Ripple is partnering with banks and remittance providers to lower costs and reduce settlement times. Another popular digital currency project, Stellar, has forged a strategic partnership with IBM to transform how cross-border payments are made and facilitate enterprise adoption of blockchain.

Enterprise adoption is unfolding in parallel with institutional investment and adoption. Both now are in the early stages. Yet it's not hard to envision a time in the near-term future when digital currencies and blockchains are an indispensable global business tool; a time when investment banks and hedge funds are major players in the digital currency investment markets and a time when decentralized applications have become refined enough to offer a viable alternative to the Internet.

Most digital currency investors (let alone average people) are still unfamiliar with this narrative -- and that creates enormous potential for early adopters and investors. As remarkable as the 2017 bull market may have been, it occurred largely through media-fueled retail investment. The next bull run will likely be fueled through enterprise adoption and institutional investment -- making the potential returns for today's investors even greater.

Key Considerations

The case for digital currency investment is a strong one, built on a foundation of deeply innovative technology, looming enterprise adoption and institutional investment. Yet no investment comes without concerns, and investors should do their due diligence before proceeding.

As witnessed by historical price data. the digital currency market is highly volatile. This is natural for an emerging asset class based on bleeding-edge technology, yet it still needs to be considered. Though Bitcoin reached nearly $20,000 in 2017, it fell to roughly $5,800 in early 2018. Today, it has rebounded to around $8,000 -- still an 800-percent return from January, 2017.

Altcoins with smaller market caps are typically far more volatile than Bitcoin and Ether -- it's not unusual to see swings of 20-percent in value in a single 24 hour period. Investors should proceed with caution and understand the volatility inherent to the space.

Investors should also understand that digital currencies are both an emerging asset class and an early-stage technology. Some of the historical issues associated with digital currencies and blockchains (their ability to scale, for example) remain untested or unsolved. Although developers are working daily to navigate these challenges, there is no certainty as to when they will be solved.

Also, because the asset class is so new, digital currency investing has wrinkles not seen in equities markets. The value of altcoins, for example, is closely correlated with Bitcoin. Until Bitcoin value decouples from the value of altcoins, the movement of all coins and tokens will remain somewhat synchronized.

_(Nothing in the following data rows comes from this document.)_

Computed values

Q: What does AM05 give for substitutional Si on the As site (Si_As) in hexagonal As1 K1 Zn1 in P6̄m2 (1 of 12 replaced)?
A: The computed largest Eg near the Fermi energy is 0.365 eV and the computed E_LUMO − E_HOMO is 0.000 eV.

Task: estimate the DFT-r2SCAN result for monoclinic Lu1 O6 Pb2 Sb1 in C2/m.
Answer: computed largest Eg near the Fermi energy 2.821 eV and computed E_LUMO − E_HOMO 2.821 eV

Task: estimate the PBE0 result for substitutional As on the S site (As_S) in tetragonal B1 Cu2 In1 S4 in I4̄ (1 of 20 replaced) (remark: doubtful).
Answer: computed largest Eg near the Fermi energy 1.360 eV

Q: What does r2SCAN+D3(BJ)-ATM give for orthorhombic lanthanum gallate?
A: The computed largest Eg near the Fermi energy is 4.396 eV and the computed E_LUMO − E_HOMO is 4.396 eV.
In experiments on it, the band gap is 4.4 eV (orthorhombic perovskite).

Q: What does vdW-DF2 give for substitutional N on the As site (N_As) (next to 2 B) in orthorhombic As4 B1 Ga1 In2 in Pmm2 (1 of 16 replaced)?
A: The computed largest Eg near the Fermi energy is 0.214 eV and the computed E_LUMO − E_HOMO is 0.000 eV.

Q: What does DFT-HSE06 give for monoclinic Ag4 Cd2 Se1 Sn2 Te7 in Cm (intermediate pair)?
A: The computed largest Eg near the Fermi energy is 0.576 eV, the computed E_LUMO − E_HOMO is 0.576 eV and the E_int of the pair (< 0 for attraction) is -0.003 eV.

Q: What does WC give for hexagonal Ba1 O9 Si4 in P6̄c2?
A: The computed largest Eg near the Fermi energy is 4.412 eV and the computed E_LUMO − E_HOMO is 4.412 eV.

Task: estimate the DFT-HSE06 result for substitutional Cd on the Au site (Cd_Au) in monoclinic rubidium tetrachloroaurate in C2/c (1 of 6 replaced).
Answer: computed largest Eg near the Fermi energy 2.183 eV, computed E_LUMO − E_HOMO 1.108 eV, net spin magnetization integrated over the cell 1 Bohr magnetons and maximum local spin moment 0.208 Bohr magnetons
As measured, undoped RbAuCl4 (layered ABX4 type, monoclinic, C2/c) has an optical gap of 2.37 eV (powder absorption spectroscopy).

Q: What does DFT (LDA) give for Al5PAsSb3 in R3m?
A: The computed largest Eg near the Fermi energy is 0.281 eV and the computed E_LUMO − E_HOMO is 0.281 eV.

Q: What does DD-r2SCANH give for orthorhombic zinc telluride in Pmmn?
A: The computed largest Eg near the Fermi energy is 2.419 eV and the computed E_LUMO − E_HOMO is 2.419 eV.
In the lab, ZnTe (F-43m) shows a band gap of 2.26 eV.

Task: estimate the r2SCAN0 result for Al substituting for Ga (site 2 of 2) in InGa3As2Sb2 in C2 (1 in 12).
Answer: computed largest Eg near the Fermi energy 1.792 eV and computed E_LUMO − E_HOMO 1.792 eV

Q: What does TASK give for Se substituting for Ag in AgNCO in P21/m (1 in 8)?
A: The computed largest Eg near the Fermi energy is 2.632 eV and the computed E_LUMO − E_HOMO is 0.105 eV.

Calculated properties

r2SCAN predicts that orthorhombic LiNiHfO<sub>4</sub> (lithium nickel hafnium oxide) (space group Cmcm) has a total magnetic moment per atom of 0.15 μB/atom.

LDA gives B2 RuNb (space group Pm-3m) a D(E) averaged from about 0.2 eV below to about 0.2 eV above E<sub>F</sub> of 1.488 states/eV per atom and a mean carrier speed at the Fermi energy of 3.398 10⁵ m/s.

PBEsol predicts that CuAg3O2 (space group R-3m) has an E<sub>form</sub> of -0.15 eV per atom.

PBE gives monoclinic Na<sub>2</sub>H<sub>2</sub>AsCl (space group Pm) a theoretical minimum direct band gap of 0.387 eV.

rVV10 gives monoclinic AlBN<sub>2</sub> (space group Cm) an a of 22.04 angstrom, a unit cell dimension b of 2.695 angstrom, a cell parameter along the c axis of 4.602 angstrom, a volumetric mass density of 3.199 g/cm3, a mean NN distance of 1.631 angstrom and a conventional unit-cell parameter β of 91.38 degrees.

PBEsol gives orthorhombic SnWO<sub>4</sub> (+2% biaxial strain in the (100) plane) an E<sub>strain</sub> of 5.252 meV per atom and an average in-plane stress (tensile positive) of 3.309 GPa.

SCAN gives a sheet of InGaSeTe (+1.2% biaxial strain in its plane) a theoretical band gap of 0.75 eV.

LDA predicts that tetragonal ordered Hf<sub>0.5</sub>Zr<sub>0.5</sub>Si (space group P4/mmm) has a D(E) averaged from about 0.2 eV below to about 0.2 eV above E<sub>F</sub> of 0.247 states/eV per atom and a mean carrier speed at the Fermi energy of 3.834 10⁵ m/s.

BiO$_2$SbTe$_2$ in Cmmm, pressurized to 3 GPa; optB88-vdW; near-Fermi-level density of states (DOS, window half-width ≈ 0.2 eV): 0.351 states/eV per atom
Co$_3$MnPbSi$_3$ in R3; LDA; near-Fermi-level density of states (DOS, window half-width ≈ 0.2 eV): 0.676 states/eV per atom; spin polarisation near the Fermi level: -45.37 %; maximum spin magnetic moment on a single atom: 1.303 Bohr magnetons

## Fe3Ti3O10 (space group Cm)
r²SCAN+U results
maximum local magnetic moment: 3.86 μB
volume magnetization μ_0M: 0.00 T
energy by which FM order is favored over the best competing order: -116 meV per magnetic atom

## YMnCo4 (space group P63mc)
r2SCAN results
maximum local magnetic moment: 3.94 μB
volume magnetization μ_0M: 1.43 T
absolute spin polarisation at the Fermi level: 71 %
energy by which FM order is favored over the best competing order: 115 meV per magnetic atom

## Li2PdF4 (space group I4/mmm)
r2SCAN results
maximum local magnetic moment: 1.24 μB
volume magnetization μ_0M: 0.00 T
energy by which FM order is favored over the best competing order: -347 meV per magnetic atom

## TlMn3O6 (space group Cm)
r²SCAN+U results
maximum local magnetic moment: 3.36 μB
volume magnetization μ_0M: 0.00 T
energy by which FM order is favored over the best competing order: -7 meV per magnetic atom

## AlCrF6 (space group Fm-3m)
r²SCAN+U+rVV10 results
maximum local magnetic moment: 2.40 μB
volume magnetization μ_0M: 0.00 T
energy by which FM order is favored over the best competing order: -1 meV per magnetic atom

## K2Fe2O(AsO4)2 (space group Pnma)
r²SCAN+U results
maximum local magnetic moment: 3.95 μB
volume magnetization μ_0M: 0.00 T
energy by which FM order is favored over the best competing order: -44 meV per magnetic atom

## Cr(OH)Cl2·H2O (space group Cm)
r²SCAN+U+rVV10 results
maximum local magnetic moment: 2.43 μB
volume magnetization μ_0M: 0.34 T
energy by which FM order is favored over the best competing order: 0.8 meV per magnetic atom

## Rb2Mn3Se4 (space group Ibam)
r2SCAN results
maximum local magnetic moment: 4.22 μB
volume magnetization μ_0M: 0.00 T
energy by which FM order is favored over the best competing order: -247 meV per magnetic atom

DFT results

* Ca3MgTiN4 in Pnna: DFT-HSE06 theoretical Eg 3.2 eV
* LiCaCd2 in Fm-3m, wavelength: 350, thickness: 10: PBEsol, for the best-conducting or the mean polarisation lowest plasmon energy for the most conductive or the average polarisation 8.20 eV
Simulation summary

| Compound | Symmetry | Theory | Volume [Å³ per atom] |
|---|---|---|---|
| IrRhSiZn | No. 216 | vdW-DF-C09 | 13.1 |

DFT results

LAK on r2SCAN geometries gives a Zn atom (bonded to 4 O; 3.27 Å from the defect) at an O vacancy (charge +2; the missing O was bonded to 1 In and 2 Ga; nearest metals In at 2.5 Å, Ga at 2.6 Å, Ga at 2.8 Å, Zn at 3.3 Å and Zn at 3.3 Å) in amorphous InGaZnO4 of low density (4.75 g/cm³) (remark: such values missed their lab check; a learned potential made the glass) a C_Q (e²qQ/h) of ⁶⁷Zn of 25.1 MHz.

Simulation summary

## Cu<sub>3</sub>VS<sub>2</sub>Te<sub>2</sub> (Cmm2), substitutional Ag impurity at the Cu site (site 2 of 2), 1 in 12
TM results
calculated widest band gap in the vicinity of the Fermi level: 0.603 eV
calculated occupied-unoccupied gap: 0.603 eV

## FrLuS<sub>2</sub> (P6<sub>3</sub>/mmc), substitutional Gd impurity at the Lu site, 1 in 8
DSH results
calculated widest band gap in the vicinity of the Fermi level: 3.512 eV
calculated occupied-unoccupied gap: 3.512 eV
net spin magnetisation per cell: 7 μB
max. atomic spin moment m<sub>s</sub>: 7.055 μB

DFT results

Crystal; Symmetry; System; Method; Remark; Result; observed
body-centered tetragonal Sn; I4/mmm; relaxed from I4/mmm; GFN1-xTB (tight binding); doubtful: it relaxed to a cell whose proportions differ from the given one's by over 8%; atomic volume 19.8 Å^3/atom; volume 29.51 Å³/atom (diffraction)
SnSSe; P3m1; (0001) biaxial strain, ε = +2.4%; DFT (r2SCAN); -; theoretical E_g (direct) 1.105 eV; -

Crystal, Space group, System, Functional, Remark, Result, experimental value
TaC, P-62m, -3% biaxial strain in the (10-10) plane, DFT (PBEsol), -, volume 11.7 Å³/atom, unstrained TaC (Fm-3m): volume 11.04 Å³/atom (diffraction)
tetragonal NiCu₇, "I4/mmm, tetragonal", -, DFT (PBEsol), -, volume 11.2 Å³/atom, -
tetragonal In₃Al₂B₂N₇, "I4mm, tetragonal", P = 9 GPa, AM05, -, computed band gap 0.00 eV, -
tetragonal OsCoSn₄, "I422, tetragonal", -, MVS, -, computed band gap 0.00 eV, -
Mn5HgS4Se2, P3m1, on the lattice of Cd5HgS4Se2, HSE06 hybrid DFT, -, mean distance to the nearest neighbour 2.555 Å; mean distance from the Mn site to its 4 nearest neighbours 2.580 Å, -
Sn3GeSe4, R3m, +0.5% uniaxial strain along [0001], PET-MAD-S 1.6 (machine-learned potential), -, volume 28.4 Å³/atom, -
trigonal Ta₂MoSe₄Te₂, "P3m1, trigonal", (0001) in-plane biaxial strain of +4.5%, optB88-vdW, -, density of states within about 0.2 eV of the Fermi level 0.727 states/eV per atom, -
Ni5AlSe2, I4/mmm, +2.25% biaxial strain in the (001) plane, rev-vdW-DF2, -, volume 14.8 Å³/atom, -
Mn3Ge, Pm-3m, +3% shear strain between [001] and [110], DFT (PBEsol), -, mean distance to the nearest neighbour 2.514 Å; shortest distance from Ge to its first shell of neighbours 2.514 Å; longest distance from Ge to its first shell of neighbours 2.568 Å, -
Ir2Pt3Cu2, R3m, -, DFT (PBEsol), doubtful, density of states within about 0.2 eV of the Fermi level 1.102 states/eV per atom, -
monoclinic C₂H₄O₂SSe, "Pc, monoclinic", P = 6 GPa, PET-OMat-S+D3(BJ) (machine-learned potential), -, volume 9.4 Å³/atom, "C2H4O2SSe (Pc) at ambient pressure: volume 11.87 Å³/atom (173 K, diffraction)"
monoclinic Al₂In₆P₂Sb₅As, "Cm, monoclinic", -, r2SCAN meta-GGA, -, computed band gap 0.35 eV, -
EuCoRh4P2, Immm, -, HSE06 hybrid DFT, doubtful: it includes the strain energy of another functional's geometry, energy of formation -0.78 eV/atom, -
rhombohedral LaH₂Br, "R-3m, rhombohedral", [11-20]–[0001] shear strain: +0.75%, vdW-DF, -, mean electron mass 3.65 m_e, -
Ca2GeAs2, Cmc21, on the lattice of Ca2GeP2, HSE06 hybrid DFT, -, mean distance to the nearest neighbour 2.634 Å; mean distance from the As site to its first shell of neighbours 2.471 Å, -
tetragonal AuInGa₄Se₈, "P-42m, tetragonal", -, TASK, -, computed smallest direct gap 1.282 eV, -
hexagonal YGa₂, "P6/mmm, hexagonal", -, DFT (PBEsol), -, density of states within about 0.2 eV of the Fermi level 0.414 states/eV per atom; mean Fermi velocity 6.365 10⁵ m/s, -
ZnSn2Se3, I4/mmm, on the lattice of CdSn2Se3, r2SCAN meta-GGA, -, density of states within about 0.2 eV of the Fermi level 0.104 states/eV per atom, -
monoclinic Ca₂Sb₂O₇ (calcium pyroantimonate), "P2₁, monoclinic", -, DFT (PBEsol), -, volume 12.8 Å³/atom, Ca2Sb2O7 (Fd-3m): volume 12.27 Å³/atom (diffraction)
C40 TiSi2, P6222, "+2% biaxial strain in the (10-10) plane, other dimensions held", HSE06 hybrid DFT, -, "density of states within about 0.2 eV of the Fermi level 0.317 states/eV per atom; energy relative to the unstrained cell 14.28 meV/atom; mean in-plane stress, positive in tension 7.924 GPa", -
triclinic C₁₀H₂₀MgO₁₂, "P-1, triclinic", P = 1 GPa, optB88-vdW, doubtful, hole mass (harmonic mean over directions) 4.107 m_e, -
cubic Hf₃NbRh₁₂, "Im-3m, cubic", P = 8 GPa, SOGGA11, -, density of states within about 0.4 eV of the Fermi level 0.803 states/eV per atom, -
C4H6Cl10Ge4, P-1, "+1% uniaxial strain along [010], other dimensions held", HISS, -, computed band gap 5.97 eV, -
monoclinic CuBiO₂, "P2₁/m, monoclinic", -, MACE-MPA-0+D3(BJ) (machine-learned potential), -, shear modulus (Hill average) 20.14 GPa; Young's modulus (Hill average) 53.71 GPa; Poisson's ratio (Hill average) 0.333; longitudinal speed of sound in a polycrystal 3.196 km/s; transverse speed of sound in a polycrystal 1.599 km/s; elastic Debye temperature 211.7 K, -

Valuing digital currencies is often more difficult than valuing stocks, as many of them are either decentralized, developer-led community projects or startups that provide limited information to investors. Evaluating fundamentals is more difficult, and as such, the market tends to be more easily influenced by news events, rumor or even outright manipulation.

While all of these considerations are to be expected in a lightly regulated developing market, all investors should take note. As digital currencies mature, we can expect more regulation, lower volatility and more transparency.

In short, with the possibility of great reward comes risk, so investors should take the appropriate steps to mitigate downside exposure. Trading through trusted exchanges such as Canadian based Bitvo helps mitigate some of these challenges including greater security and transparency, a same day guarantee on account registration, funding and withdrawal transactions in addition to 24/7 customer support.

In Conclusion

In less than a decade of existence, digital currencies have taken the world by storm, culminating in one of history's greatest bull markets in 2017. Yet we still remain in the very earliest stages of blockchain and digital currency development.

As the technology continues to mature (and enterprise adoption and institutional investment grow) digital currency markets are poised to experience sustained and possibly exponential growth.

For today's investors, this creates a rare opportunity to become an early investor in paradigm-shifting technology.